## Task statement
In the records below, locate the line containing "When Y2TaN3O (Immm)", then output that line and all later lines exactly, through the last one.

Dataset entries
━━━━━━━━━━━━━━━━━━━━━━━━━━━━━━

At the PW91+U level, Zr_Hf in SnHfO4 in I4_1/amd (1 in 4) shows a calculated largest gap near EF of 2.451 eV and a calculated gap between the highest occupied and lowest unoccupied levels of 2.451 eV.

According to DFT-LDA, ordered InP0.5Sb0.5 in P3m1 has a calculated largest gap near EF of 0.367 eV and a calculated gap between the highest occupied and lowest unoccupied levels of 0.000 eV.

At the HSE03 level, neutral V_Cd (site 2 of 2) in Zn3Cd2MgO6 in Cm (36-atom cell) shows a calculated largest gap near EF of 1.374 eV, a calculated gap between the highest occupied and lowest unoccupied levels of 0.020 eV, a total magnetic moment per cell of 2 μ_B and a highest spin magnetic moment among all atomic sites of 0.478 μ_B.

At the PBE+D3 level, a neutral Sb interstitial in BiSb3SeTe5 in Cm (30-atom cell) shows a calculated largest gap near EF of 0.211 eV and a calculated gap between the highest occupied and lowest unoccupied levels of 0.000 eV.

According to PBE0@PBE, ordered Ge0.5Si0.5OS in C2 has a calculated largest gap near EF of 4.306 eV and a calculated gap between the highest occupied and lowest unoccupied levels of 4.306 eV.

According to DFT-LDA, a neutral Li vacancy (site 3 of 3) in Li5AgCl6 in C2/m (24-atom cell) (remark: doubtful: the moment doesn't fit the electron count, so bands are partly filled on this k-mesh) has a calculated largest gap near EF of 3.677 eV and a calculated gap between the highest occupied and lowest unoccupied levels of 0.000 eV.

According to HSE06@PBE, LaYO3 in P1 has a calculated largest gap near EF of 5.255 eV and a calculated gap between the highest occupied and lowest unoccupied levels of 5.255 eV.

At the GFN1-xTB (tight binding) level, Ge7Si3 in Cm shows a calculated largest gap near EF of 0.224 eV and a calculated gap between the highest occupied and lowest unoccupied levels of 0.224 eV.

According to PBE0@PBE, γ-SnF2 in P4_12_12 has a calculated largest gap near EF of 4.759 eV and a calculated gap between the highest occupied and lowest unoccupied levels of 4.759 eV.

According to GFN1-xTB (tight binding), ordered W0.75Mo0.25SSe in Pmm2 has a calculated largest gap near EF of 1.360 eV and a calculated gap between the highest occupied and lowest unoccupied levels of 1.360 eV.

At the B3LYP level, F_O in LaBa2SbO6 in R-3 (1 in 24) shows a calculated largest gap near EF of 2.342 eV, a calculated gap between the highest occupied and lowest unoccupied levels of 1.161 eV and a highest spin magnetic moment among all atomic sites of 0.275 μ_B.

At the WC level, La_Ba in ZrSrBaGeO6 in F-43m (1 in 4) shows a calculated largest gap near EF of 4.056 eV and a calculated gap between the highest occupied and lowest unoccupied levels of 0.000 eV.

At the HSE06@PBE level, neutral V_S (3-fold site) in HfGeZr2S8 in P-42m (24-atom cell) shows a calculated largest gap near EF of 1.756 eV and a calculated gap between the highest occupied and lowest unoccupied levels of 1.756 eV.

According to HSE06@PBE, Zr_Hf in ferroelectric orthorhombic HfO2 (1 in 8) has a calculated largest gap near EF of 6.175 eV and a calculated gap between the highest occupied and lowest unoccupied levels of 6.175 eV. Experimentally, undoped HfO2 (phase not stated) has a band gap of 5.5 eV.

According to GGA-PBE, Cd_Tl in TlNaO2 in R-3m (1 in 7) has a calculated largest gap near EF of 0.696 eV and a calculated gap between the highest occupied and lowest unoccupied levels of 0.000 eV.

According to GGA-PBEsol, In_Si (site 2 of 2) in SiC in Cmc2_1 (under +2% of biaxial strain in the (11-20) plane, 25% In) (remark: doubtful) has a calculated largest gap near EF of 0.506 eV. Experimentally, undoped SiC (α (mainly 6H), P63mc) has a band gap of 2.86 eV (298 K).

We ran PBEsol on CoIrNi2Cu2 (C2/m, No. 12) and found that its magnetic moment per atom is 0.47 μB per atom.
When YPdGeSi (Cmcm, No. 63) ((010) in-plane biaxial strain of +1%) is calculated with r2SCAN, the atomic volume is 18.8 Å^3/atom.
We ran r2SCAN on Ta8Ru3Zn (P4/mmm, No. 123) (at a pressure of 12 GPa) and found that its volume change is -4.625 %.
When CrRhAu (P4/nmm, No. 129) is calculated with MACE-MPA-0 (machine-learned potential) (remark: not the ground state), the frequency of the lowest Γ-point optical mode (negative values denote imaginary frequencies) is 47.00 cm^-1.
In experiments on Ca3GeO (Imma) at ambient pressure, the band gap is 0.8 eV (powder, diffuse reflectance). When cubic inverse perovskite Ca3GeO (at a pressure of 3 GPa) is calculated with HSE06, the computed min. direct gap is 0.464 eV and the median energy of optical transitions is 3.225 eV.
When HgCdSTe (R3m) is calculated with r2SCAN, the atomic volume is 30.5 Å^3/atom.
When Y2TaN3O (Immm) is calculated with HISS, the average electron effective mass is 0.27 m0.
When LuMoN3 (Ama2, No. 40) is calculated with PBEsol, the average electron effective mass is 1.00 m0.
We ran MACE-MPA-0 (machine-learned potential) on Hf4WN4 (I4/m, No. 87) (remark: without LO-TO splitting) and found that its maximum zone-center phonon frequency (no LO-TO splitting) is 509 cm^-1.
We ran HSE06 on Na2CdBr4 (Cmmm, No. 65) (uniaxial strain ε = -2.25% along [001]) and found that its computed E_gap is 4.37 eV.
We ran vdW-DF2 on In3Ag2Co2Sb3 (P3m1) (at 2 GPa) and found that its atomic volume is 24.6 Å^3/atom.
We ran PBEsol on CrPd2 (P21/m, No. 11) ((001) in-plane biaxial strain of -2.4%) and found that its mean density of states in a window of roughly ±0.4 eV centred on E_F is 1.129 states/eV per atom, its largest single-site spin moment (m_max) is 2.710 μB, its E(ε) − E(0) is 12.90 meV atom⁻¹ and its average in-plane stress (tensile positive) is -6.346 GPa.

━━━━━━━━━━━━━━━━━━━━━━━━━━━━━━

## Finished exercise
When Y2TaN3O (Immm) is calculated with HISS, the average electron effective mass is 0.27 m0.
When LuMoN3 (Ama2, No. 40) is calculated with PBEsol, the average electron effective mass is 1.00 m0.
We ran MACE-MPA-0 (machine-learned potential) on Hf4WN4 (I4/m, No. 87) (remark: without LO-TO splitting) and found that its maximum zone-center phonon frequency (no LO-TO splitting) is 509 cm^-1.
We ran HSE06 on Na2CdBr4 (Cmmm, No. 65) (uniaxial strain ε = -2.25% along [001]) and found that its computed E_gap is 4.37 eV.
We ran vdW-DF2 on In3Ag2Co2Sb3 (P3m1) (at 2 GPa) and found that its atomic volume is 24.6 Å^3/atom.
We ran PBEsol on CrPd2 (P21/m, No. 11) ((001) in-plane biaxial strain of -2.4%) and found that its mean density of states in a window of roughly ±0.4 eV centred on E_F is 1.129 states/eV per atom, its largest single-site spin moment (m_max) is 2.710 μB, its E(ε) − E(0) is 12.90 meV atom⁻¹ and its average in-plane stress (tensile positive) is -6.346 GPa.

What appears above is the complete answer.